Someone needs to take this and build a captcha service like Google did with reCaptcha and release the results for free. That way we can actually have a free OCR that works very well.
In typical Google fashion, most of their improvements to tesseract are now closed-source. It's barely been updated since 2012. It's also not a works-out-of-the-box kinda tool. You have to do a lot of training, which is pretty buggy and often not trivial. After struggling with it for weeks (undocumented bugs in training, mostly), I just went with a commercial solution with actual customer support.

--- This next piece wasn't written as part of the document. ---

DFT results

r2SCAN meta-GGA gives penroseite (nickel diselenide) an incompressibility of 73 GPa. r2SCAN+rVV10 gives SrSnF4 [P4/nmm] an incompressibility of 37 GPa.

This is true, and in my experience with Tesseract, while a great project, is almost useless without an amazing training set. The effort to create this set is not insignificant, in fact its actually likely the hardest part of any OCR project (more than building the code that surrounds the rest of your product, at least in the early days anyway)
This looks great. How does the approach compare to Tesseract? Would it be possible to beat the accuracy of Tesseract with this? Are there any numbers on how long it would take to process an image once trained?

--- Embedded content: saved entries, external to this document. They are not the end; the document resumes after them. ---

Simulation summary

compound  space group  system  functional  computed electronic band gap [eV]  lab value
WAl  P4/nmm, No. 129  -  sX-LDA  0.00  -
TiP-type ZrAs  -  under 10 GPa pressure  HSE06  0.00  ZrAs (P63/mmc) at ambient pressure: band gap 0 eV (metallic, no gap)
CaYZn2Ge2  P-3m1  -  HSEsol  0.00  -
SnSi3O8  P2/m  -  HSE06  5.07  -
Hf2RuN3  Immm  -  HSE06  0.00  -
LuScV2O8  I-4, No. 82  -  HSE06  4.17  -
Y2AlN  C2/m  -  HSEsol  0.00  -
Cu2ZnSiSe2Te2  Fmm2, No. 42  -  HISS  1.36  -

DFT results

Crystal  Space group  Functional  Average volume per atom [Å³ per atom]
orthorhombic AgAu$_3$La$_2$  Pmm2  DFT (PBEsol)  23.4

Thanks for the suggestion to measure the image processing time, that could be interesting. To be honest I haven't yet tried Tesseract so I can't make any comparisons.
However, I do believe that converting the network input to character codes (output layer size 4 bits for digits, 8 bits for letters) instead of using a softmax layer (would need 10 bits for digits, 26 bits for letters) is a novel approach that really improves performance.